Getting ready for a rainy day — each day a little shorter and the sun a little lower in the sky, sunrise a little farther to the south. This is a season when how far north or south one lives can get our attention. I love it that we have a large open space in the northeast corner of the McNichols Campus and that McNichols Road (aka 6 Mile) makes our northern boundary a true east-west survey line, keyed to 8 Mile Road (which dates to the 1789 Northwest Territory survey mapping project). All that makes it easier to locate this campus against the majestic march of sunrise all through the year, and can remind us, too, that Detroit has been around a while. Do I go a little nuts in autumn? Sure do. You?
19th century Jesuit poet, Gerard Manley Hopkins, loved autumn also (see today’s poem just below). Even more than most great poets, GMH rewards investment in the sounds of his language. Best to read out loud, with pauses, several times and, maybe, enjoy the sky?
p.s. for a working definition of “stooks” see the caption below the harvest field after Hopkins’ poem.
Have a blest day,
Today’s post — “Hurrahing in The Harvest”
Summer ends now; now, barbarous in beauty, the stooks arise
Around; up above, what wind-walks! what lovely behaviour
Of silk-sack clouds! has wilder, wilful-wavier
Meal-drift moulded ever and melted across skies?

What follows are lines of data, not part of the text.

Simulation summary

compound	symmetry	case	functional	remark	result	experiment
orthorhombic BaI2	Pnma	-	DFT-PBE	-	atomic volume 44.0 Å3/atom	volume 42.18 Å³/atom (diffraction)
Mn2ZnAl	P4/mmm	+2.25% shear deformation between [110] and [001]	DFT (LDA)	-	calculated bandgap energy 0.00 eV	-
antifluorite dilithium selenide	-	-	DFT (r2SCAN)	-	mass density 2.891 g/cc; mean NN distance 2.587 Å; lattice parameter along the a axis 5.975 Å; mean bond length between the Se site and its 8 nearest neighbours 2.587 Å	density 2.91 g/cm³, a = 6.005 Å (antifluorite)
hafnium titanate	P4/mmm	-	WC	-	calculated E_g^dir 1.384 eV	-
VMoGe4	P21/m	uniaxial ε_[100] = -3%, ε_⊥ = 0	DFT-PBEsol	-	DOS near E_F (about ±0.4 eV) 0.422 states/eV per atom; energy difference ΔE with respect to the unstrained lattice 12.95 meV atom⁻¹; uniaxial tensile stress (negative in compression) -9.148 GPa	-
In2SeS	Pm	Pm order with 61% unlike pairs	DFT (LDA)	doubtful: it includes the strain energy of another functional's geometry	energy per atom referenced to the Pm-ordered phase with 50% unlike pairs -1.470 meV atom⁻¹	-
HfZr2Ti2N5	I4/mmm	(110)-plane biaxial strain: +1.2%	revPBE	-	DOS near E_F (about ±0.2 eV) 0.415 states/eV per atom	-
TaTi3Si2Ge2	Pmmm	(100)-plane biaxial strain: -1.5%	DFT-PBEsol	-	calculated bandgap energy 0.00 eV	-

fluorite PrO2 in Fm-3m, at 4 GPa by HSE03 → largest spin moment on one atom 1.255 μB [experiment: PrO2 (Fm-3m) at ambient pressure: ordered moment 0.6 μB (for Pr, low temperature, approximate value)]
VSeTe, sheet, -1% biaxial strain in its plane by DFT-PBE → largest spin moment on one atom 1.042 μB, energy relative to the unstrained cell 2.175 meV/atom, mean in-plane stress, positive in tension -0.964 N/m
Ta2VO6 in P42/mnm by DFT-PBE → largest spin moment on one atom 2.294 μB
NiBr2 in R-3m, at 3 GPa by rev-vdW-DF2 → largest spin moment on one atom 1.331 μB [experiment: NiBr2 (CdCl2 type, R-3m) at ambient pressure: ordered moment 2 μB (for Ni)]
V2ScCa4O9 in Fmm2 by PBE+U → largest spin moment on one atom 1.450 μB
Ca4FeVO8 in Cmmm by DFT-r2SCAN → largest spin moment on one atom 4.060 μB
CuMnO2 in C2/m by DFT-r2SCAN (remark: not the ground state) → largest spin moment on one atom 3.317 μB [experiment: ordered moment 3.03 μB (for Mn, 4 K, neutron powder diffraction)]
PFeNi2O6 in R3 by DFT-PBE → largest spin moment on one atom 1.439 μB
copper(I) chromite (CuCrO2) in C2/m, +1% biaxial strain in the (001) plane, other dimensions held by DFT-HSE06 → largest spin moment on one atom 2.884 μB [experiment: CuCrO2 (R-3m): ordered moment 2.8 μB (for Cr, give or take 0.2, the largest moment of an elliptical helix, at 5 K, by neutron diffraction, on a single crystal)]
V2TiCsO7 in P2/c by DFT-r2SCAN → largest spin moment on one atom 0.530 μB
CoCuCr4O8 in F-43m by RPBE (remark: not the ground state) → largest spin moment on one atom 2.766 μB
MgLa4V3O12 in P-1 by PBE+U → largest spin moment on one atom 1.860 μB
Ru6MnSc4Ge6 in Im-3m by DFT-PBE → largest spin moment on one atom 2.640 μB
La2NiAlO6 in P4/mmm by DFT-PBE (remark: doubtful) → largest spin moment on one atom 0.344 μB
ordered EuCd0.5Zn0.5 in P4/mmm, at 1 GPa by DFT-r2SCAN → largest spin moment on one atom 6.509 μB
westerveldite (iron monoarsenide), +1.6% biaxial strain in the (001) plane by DFT-PBEsol → largest spin moment on one atom 0.999 μB, mean in-plane stress, positive in tension 4.585 GPa [experiment: unstrained FeAs (MnP type, Pnma): ordered moment 0.5 μB (for Fe, double-helical magnetic order)]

Simulation summary

linear response in r²SCAN gives Fe7Ru2Si9 (space group P-3m1) (spin-orbit: if heavy) a r2SCAN electron-phonon coupling constant λ including any spin-orbit correction of 0.10.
Computed values

With GGA-PBE, we obtain for 4H-Ge (at 8 GPa) an enthalpy relative to the diamond structure of 12.04 meV/atom.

First-principles data

formula & system & theory & remark & Gibbs energy change ΔG for forming the prereaction complex from the separated reactants at 25 °C [kJ mol⁻¹] & ΔG‡(TS1) vs. separated reactants (Si–F formation, 25 °C) [kJ mol⁻¹] & relative Gibbs energy of the intermediate adduct (25 °C, separated reactants taken as zero) [kJ mol⁻¹] & free energy of the second transition state (Si–N bond breaking) relative to the isolated reactants at 25 °C [kJ mol⁻¹] & ΔG of the product complex vs. separated reactants (25 °C) [kJ mol⁻¹] \\
\hline
aqueous-phase F⁻ attack that cleaves the Si–N bond of the SiN_x model cluster Si(NH2)2F-NHSiH3 & no further explicit waters, etchant at 1 mol/L, associative path & LC-ωPBE-D3(BJ)/SMD//B3LYP-D4 & this method missed its lab check; with so few waters the separated reactants lie too high, so the etchant seems too reactive & 0.8 & 21.6 & -45.9 & 90.7 & 58.9 \\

TaCoRh in C2/m, -1.5% biaxial strain in the (001) plane, other dimensions held
functional: PBEsol
calculated band gap: 0.00 eV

PET-OMAD-S (machine-learned potential) gives KCuP [P63/mmc] a heat of formation of -0.23 eV/atom. PET-MAD-S 1.6 (machine-learned potential) predicts that TiTaRhAl [P4mm] has a mean atomic volume of 15.6 Å³ per atom.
Computed values

The Ru_Zn defect in O1 Zn1 (charge +3, spin 1/2, about Cs symmetry, nucleus: Zn with 3 O at 1.89 to 1.96 Å, 3.12 Å from the atom with the most spin) was studied in r2SCAN on HSE06 geometries (remark: the isotropic part lacks core polarization), where its ⁶⁷Zn isotropic hyperfine interaction A_iso equals 7.32 MHz and its ⁶⁷Zn dipolar hyperfine coupling T (A∥ = a_iso + 2T) equals 0.64 MHz.
The Mg_Zn–Zn_Ga pair in monoclinic Ga1 In1 O4 Zn1 (P2/m, no. 10) (Ga and Zn ordered in rows, charge 0, spin 1/2, about C1 symmetry, nucleus: Zn with 4 O at 1.94 to 1.99 Å, part of the defect, 2.54 Å from the atom with the most spin) was studied in DD-PBE0 on HSE06 geometries (remark: the isotropic part lacks core polarization), where its ⁶⁷Zn isotropic hyperfine interaction A_iso equals -18.8 MHz and its ⁶⁷Zn dipolar hyperfine coupling T (A∥ = a_iso + 2T) equals 2.05 MHz.
Within PBEsol on HSE06 geometries, the Zn_Si defect in Si (charge -1, spin 1/2, about Cs symmetry, nucleus: Zn with 4 Si at 2.35 to 2.50 Å, part of the defect, 2.5 Å from the atom with the most spin) (remark: the isotropic part lacks core polarization) is found to have a ⁶⁷Zn isotropic hyperfine interaction A_iso of -1.70 MHz and a ⁶⁷Zn dipolar hyperfine coupling T (A∥ = a_iso + 2T) of 7.75 MHz.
Simulation summary

formula  system  functional  remark  result
AlH2(dmap) adsorbed on Al-terminated θ-CuAl2(001)  dmap: 1-dimethylamino-2-propoxide  rev-vdW-DF2  -  d_min(Al–Cu), adsorbate Al to surface Cu 2.61 Å; nearest-neighbor distance from adsorbate Al to surface Al 2.61 Å; d_min(O–Al), adsorbate O to surface Al 1.88 Å; d_min(H–Al), adsorbate H to surface Al 1.71 Å; longest C-C bond length in the adsorbate 1.53 Å; d(Al–O) in the adsorbate 1.89 Å
orthorhombic (Pca2_1) Hf0.5Zr0.5O2(001) ferroelectric capacitor with Cu(110) electrodes at zero bias  monodomain ordered-alloy ferroelectric 8 cation layers thick, fcc Cu constrained to its in-plane lattice, abrupt interfaces, polarization with respect to Fm-3m fluorite  HSE06 band edges on the r2SCAN+rVV10 line-up  this method missed its lab check  electron barrier Φe at the interface with negative bound polarization charge 2.33 eV; Schottky barrier for electrons ΦBn (P toward the contact) 2.47 eV; Φp (P pointing away from the interface) 3.43 eV; hole barrier height for polarization directed toward the interface 3.29 eV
DFT results

crystal, space group, system, functional, result, experiment
Fe7Pt, Cmmm, (010) in-plane biaxial strain of +2%, SCAN, magnetic moment 2.37 Bohr magnetons per atom, -
ordered In2Se0.5S0.5, Amm2, -, r²SCAN+SOC, computed energy band gap 0.00 eV, -
NiRh3Co4, P4mm, -2.25% axial strain along [110] at fixed cross-section, DFT (r2SCAN), magnetic moment 1.25 Bohr magnetons per atom, -
CV2, P-3m1, -, GFN1-xTB (tight binding), "stiffness matrix element C44 48.35 GPa; Poisson's ratio ν_H in the Hill approximation 0.287; speed of sound (longitudinal, polycrystalline) 6.064 km/s; aggregate shear-wave velocity V_S 3.312 km/s; θ_D from elastic constants 498.1 K", "CV2 (phase not stated): Debye temperature 490 K (calorimetric, low-temperature specific heat)"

Computed values

Calculations on CH2OH adsorbed on Ru(0001) precovered with 1.3 (EtCp) per nm² (1.59 nm² cell) with r²SCAN+rVV10//rev-vdW-DF2 (remark: the same calculation in rev-vdW-DF2 missed its lab check on clean surfaces; the clean surface's cell may differ in width) yield a change in adsorption energy from the clean surface (positive if weaker) of 0.06 eV. Calculations on HCO adsorbed on Rh(111) precovered with 6.0 Cl per nm² (1.01 nm² cell) with optB88-vdW//rev-vdW-DF2 (remark: the same calculation in rev-vdW-DF2 missed its lab check on clean surfaces; an adsorbed state may be short-lived) yield a change in adsorption energy from the clean surface (positive if weaker) of 0.26 eV.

Calculated properties

At the DFT-r2SCAN level, Zr3RhO [Cmcm] shows a density of 7.77 g/cm³, an energy above competing phases of -8 meV/atom, a cohesive energy of 6.62 eV/atom and a states at Fermi level of 0.46 per eV per atom.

DFT results

tetragonal ordered PbZr0.5Ti0.5O3 (P4mm, #99) | DFT (r2SCAN) | calculated maximum gap around the Fermi energy 2.829 eV | calculated HOMO-LUMO gap 2.829 eV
A (100)-oriented surface of monoclinic HfZrTi4N6 (C2/m) (film 9.2 angstroms in thickness) was studied in r2SCAN meta-GGA, where its DOS within ~0.2 eV of EF equals 0.330 states/eV per atom.
Within PBE+D3(BJ), an atomically thin sheet of monoclinic TaMoAs2I2 (Cm) (number of layers: 2) is found to have a computed E_gap of 0.00 eV.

At the DFT-r2SCAN level, single hydrogen atom at an oxygen vacancy site in a-InGaZnO4 (q = +1, d(H–Ga) = 1.62 Å, d(H–In) = 2.21 Å, d_min(H···O) = 2.58 Å) (remark: a learned potential made the glass; this method's wavenumbers just missed their lab check) shows a highest harmonic wavenumber of H of 1650 cm-1 and a Bader charge of H of -0.42 e.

Zn5S4Se (Cm) by DFT-PBEsol -> volume 19.9 Å³/atom
InCuSSe (No. 24), under biaxial strain of -4.5% in the (001) plane by DFT (LDA) -> volume 21.0 Å³/atom
ordered Nb0.25Ta0.75 (No. 65) by DFT (r2SCAN) -> volume 18.1 Å³/atom
Si6Ge5C (No. 8) by GFN1-xTB (tight binding) -> volume 20.5 Å³/atom
NbBaO3 (No. 221), pressurized to 20 GPa by DFT (r2SCAN) -> volume 12.6 Å³/atom; vs experiment: NbBaO3 (Pm-3m) at ambient pressure: volume = 13.18 Å³/atom (diffraction)
In3PAs2 (No. 119) by MACE-MPA-0 (machine-learned potential) -> volume 28.6 Å³/atom
ordered Mg0.5Zn0.5O (No. 156), +3% [0001] uniaxial strain by rigid-ion Morse (force field) -> volume 12.0 Å³/atom
hexagonal lanthanum sesquioxide (No. 164) by revTPSS -> volume 16.3 Å³/atom; vs experiment: La2O3 (Ia-3): volume = 18.62 Å³/atom (diffraction)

crystal	space group	functional	θD from the mean sound velocity [K]
Ti2SSeTe2	Imm2	DFT (PBEsol)	238.6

Computed values

At the SevenNet-0 (machine-learned potential) level, Zn4N (Pm-3m) shows a shear modulus (Hill average) of 9.92 GPa, a Young's modulus (Hill average) of 28.26 GPa, an elastic constant C11 of 87.82 GPa, an elastic constant C12 of 50.20 GPa, an elastic constant C44 of 6.27 GPa and a Poisson's ratio (Hill average) of 0.425.

At the SevenNet-l3i5 (machine-learned potential) level, Ta2TiScO8 (P2) shows a shear modulus (Hill average) of 66.38 GPa, a Young's modulus (Hill average) of 176.6 GPa, a Poisson's ratio (Hill average) of 0.330, a longitudinal speed of sound in a polycrystal of 6.172 km/s, a transverse speed of sound in a polycrystal of 3.108 km/s and an elastic Debye temperature of 456.6 K.

At the PET-MAD-S 1.6 (machine-learned potential) level, SrPbZnSb2 (Cmc21) shows a shear modulus (Hill average) of 18.44 GPa, a Young's modulus (Hill average) of 47.15 GPa, a Poisson's ratio (Hill average) of 0.279, a longitudinal speed of sound in a polycrystal of 3.026 km/s, a transverse speed of sound in a polycrystal of 1.677 km/s and an elastic Debye temperature of 177.8 K.

According to r²SCAN, TlLaSeTe (P-6m2) (in the unit cell of YTlSeTe) has a shear modulus (Hill average) of 21.37 GPa, a Young's modulus (Hill average) of 56.09 GPa, an elastic constant C11 of 70.61 GPa, an elastic constant C12 of 36.91 GPa and an elastic constant C13 of 38.33 GPa.

According to MACE-MPA-0 (machine-learned potential), ordered Ba0.25Ca0.75S (Cmmm) has a shear modulus (Hill average) of 32.54 GPa, a Young's modulus (Hill average) of 80.61 GPa, a Poisson's ratio (Hill average) of 0.238, a longitudinal speed of sound in a polycrystal of 5.553 km/s, a transverse speed of sound in a polycrystal of 3.254 km/s and an elastic Debye temperature of 362.3 K.

According to r²SCAN, Ca2BO3F (R-3c) has a shear modulus (Hill average) of 7.65 GPa, a Young's modulus (Hill average) of 21.96 GPa, an elastic constant C11 of 79.96 GPa, an elastic constant C12 of 43.95 GPa and an elastic constant C13 of 44.94 GPa.

At the MACE-MPA-0 (machine-learned potential) level, Co6MoNb (P-6m2) shows a shear modulus (Hill average) of 107.2 GPa, a Young's modulus (Hill average) of 279.0 GPa, an elastic constant C11 of 392.8 GPa, an elastic constant C12 of 161.3 GPa, an elastic constant C13 of 143.4 GPa and an elastic constant C33 of 416.2 GPa.

According to PBEsol, Ba2AgLiTe2F2 (P-4m2) (in the unit cell of LiAgPb2Te2F2) has a shear modulus (Hill average) of 28.37 GPa, a Young's modulus (Hill average) of 75.07 GPa, an elastic constant C11 of 118.1 GPa, an elastic constant C12 of 53.33 GPa and an elastic constant C13 of 59.54 GPa.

First-principles data

1. Cs3YBr6 in Fm-3m, at 1.5 GPa: r2SCAN mean atomic volume 42.8 Å^3/atom
2. LaRu2Ge2 in I4/mmm, +2% biaxial strain in the (110) plane: PBEsol mean atomic volume 18.8 Å^3/atom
Calculations on In2Ga2P2SbAs in Cm with r2SCAN+D3(BJ) (remark: doubtful: it includes the strain energy of another functional's geometry) yield an energy relative to the Pm order with 62% unlike pairs of 16.39 meV/atom.
Calculations on In2GaAlP2As2 in Pm (46% unlike-species pairs, Pm ordering) with PBE+D3(BJ) (remark: doubtful: it includes the strain energy of another functional's geometry) yield an energy relative to the Pm order with 62% unlike pairs of 19.82 meV/atom.
With GFN1-xTB (tight binding), we obtain for InGaAl2P4 in Pm (Pm order with 46% unlike pairs) an energy relative to the Pm order with 62% unlike pairs of 0.447 meV/atom.
With PBE+D3(BJ), we obtain for In4NPAs2 in P1 (remark: doubtful: it includes the strain energy of another functional's geometry) an energy relative to the Pm order with 62% unlike pairs of 5.361 meV/atom.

- TmB18C3 in Imma, No. 74: r²SCAN (remark: 4f levels left out) computed E_g 1.32 eV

First-principles data

potassium ruthenium oxide KRuO3 [R-3c] by DFT-HSE06 -> calculated direct gap E_g^dir 2.20 eV
sodium aluminum sulfide NaAlS2 [I4/mcm] by HSEsol -> calculated direct gap E_g^dir 4.60 eV, mass per unit volume 2.44 g/cc, ΔE vs. competing phases 33 meV atom⁻¹
NbNiAl intermetallic [F-43m] by DFT-r2SCAN -> calculated direct gap E_g^dir 0.11 eV
Fe3Si2Te6 [P-31c] by DFT-r2SCAN -> calculated direct gap E_g^dir 0.34 eV
magnesium metaborate (MgB2O4) [C2] by r2SCAN0 -> calculated direct gap E_g^dir 10.37 eV, mass per unit volume 3.40 g/cc, ΔE vs. competing phases 38 meV atom⁻¹
hafnium zirconium oxide HfZr2O6 [Immm] by r2SCANh -> calculated direct gap E_g^dir 5.02 eV, mass per unit volume 7.77 g/cc, ΔE vs. competing phases 61 meV atom⁻¹
CsCdIn3P4 [Cm] by HSEsol -> calculated direct gap E_g^dir 1.13 eV, mass per unit volume 4.89 g/cc, ΔE vs. competing phases 37 meV atom⁻¹
lithium zinc titanium oxide Li2ZnTiO4 [Pm] by DFT-HSE06 -> calculated direct gap E_g^dir 4.81 eV, mass per unit volume 3.51 g/cc, ΔE vs. competing phases 90 meV atom⁻¹
rhombohedral chromic sulfide by DFT-HSE06 -> calculated direct gap E_g^dir 1.39 eV; vs lab value: band gap = 0.98 eV (powder, UV-Vis absorption)
beta-GaS [P63/mmc] by DFT-HSE06 -> calculated direct gap E_g^dir 2.86 eV; vs lab value: smallest direct gap = 3.05 eV (hexagonal)
half-Heusler NbFeBi by DFT-HSE06 -> calculated direct gap E_g^dir 2.30 eV
potassium silver rhodium chloride K2AgRhCl6 [P21/c] by HSEsol -> calculated direct gap E_g^dir 2.60 eV, mass per unit volume 3.53 g/cc, ΔE vs. competing phases 4 meV atom⁻¹
lithium manganese titanium oxide Li2MnTiO4 [I-4m2] by r2SCAN+U -> calculated direct gap E_g^dir 0.56 eV
silver fluoborate (AgBF4) [I41/a] by DFT-PBE -> calculated direct gap E_g^dir 3.19 eV
barium nickel carbide BaNiC2 [I-4m2] by DFT-HSE06 -> calculated direct gap E_g^dir 1.17 eV
hafnium tin oxide HfSnO4 [Cmmm] by DFT-HSE06 -> calculated direct gap E_g^dir 4.15 eV, mass per unit volume 8.11 g/cc, ΔE vs. competing phases 23 meV atom⁻¹
barium lutetium indium selenide Ba2LuInSe5 [Cmc21] by DFT-HSE06 -> calculated direct gap E_g^dir 2.09 eV
NaLu2HF6 [C2/m] by DFT-HSE06 -> calculated direct gap E_g^dir 6.45 eV, mass per unit volume 6.42 g/cc, ΔE vs. competing phases 27 meV atom⁻¹
lithium zinc silicide Li2ZnSi4 [I-4] by DFT-HSE06 -> calculated direct gap E_g^dir 1.34 eV
ruthenium zirconium silicide Ru2ZrSi [Fm-3m] by DFT-HSE06 -> calculated direct gap E_g^dir 1.02 eV
silver lutetium gold fluoride AgLuAu2F6 [P-1] by DFT-HSE06 -> calculated direct gap E_g^dir 2.51 eV
hafnium titanium oxide Hf2TiO6 [P21/c] by DFT-HSE06 -> calculated direct gap E_g^dir 4.98 eV, calculated E_gap with SO coupling 4.93 eV, ΔE vs. competing phases 25 meV atom⁻¹
calcium tetrafluoroberyllate (CaBeF4) [I41/amd] by DFT-HSE06 -> calculated direct gap E_g^dir 10.26 eV, mass per unit volume 2.84 g/cc
potassium gadolinium oxide KGdO2 [R-3m] by DFT-PBE -> calculated direct gap E_g^dir 3.37 eV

Computed values

Task: estimate the HSE06 hybrid DFT result for C$_{2}$Hf$_{3}$ (11$\bar{2}$0) in R$\bar{3}$m (9.8 Å film).
Answer: calculated bandgap 0.00 eV

Q: What does MS-B86bl give for Si$_{5}$Sr$_{3}$ in P31m?
A: The DOS near E$_{F}$ (about ±0.4 eV) is 0.294 states/eV per atom.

I walk, I lift up, I lift up heart, eyes,
Down all that glory in the heavens to glean our Saviour;
And, éyes, heárt, what looks, what lips yet gave you a
Rapturous love’s greeting of realer, of rounder replies?
And the azurous hung hills are his world-wielding shoulder
Majestic—as a stallion stalwart, very-violet-sweet!—
These things, these things were here and but the beholder
Wanting; which two when they once meet,
The heart rears wings bold and bolder
And hurls for him, O half hurls earth for him off under his feet.
“ . . . now, barbarous in beauty, the stooks arise
Around . . .”
“stooks” = “a group of sheaves of grain stood on end in a field.”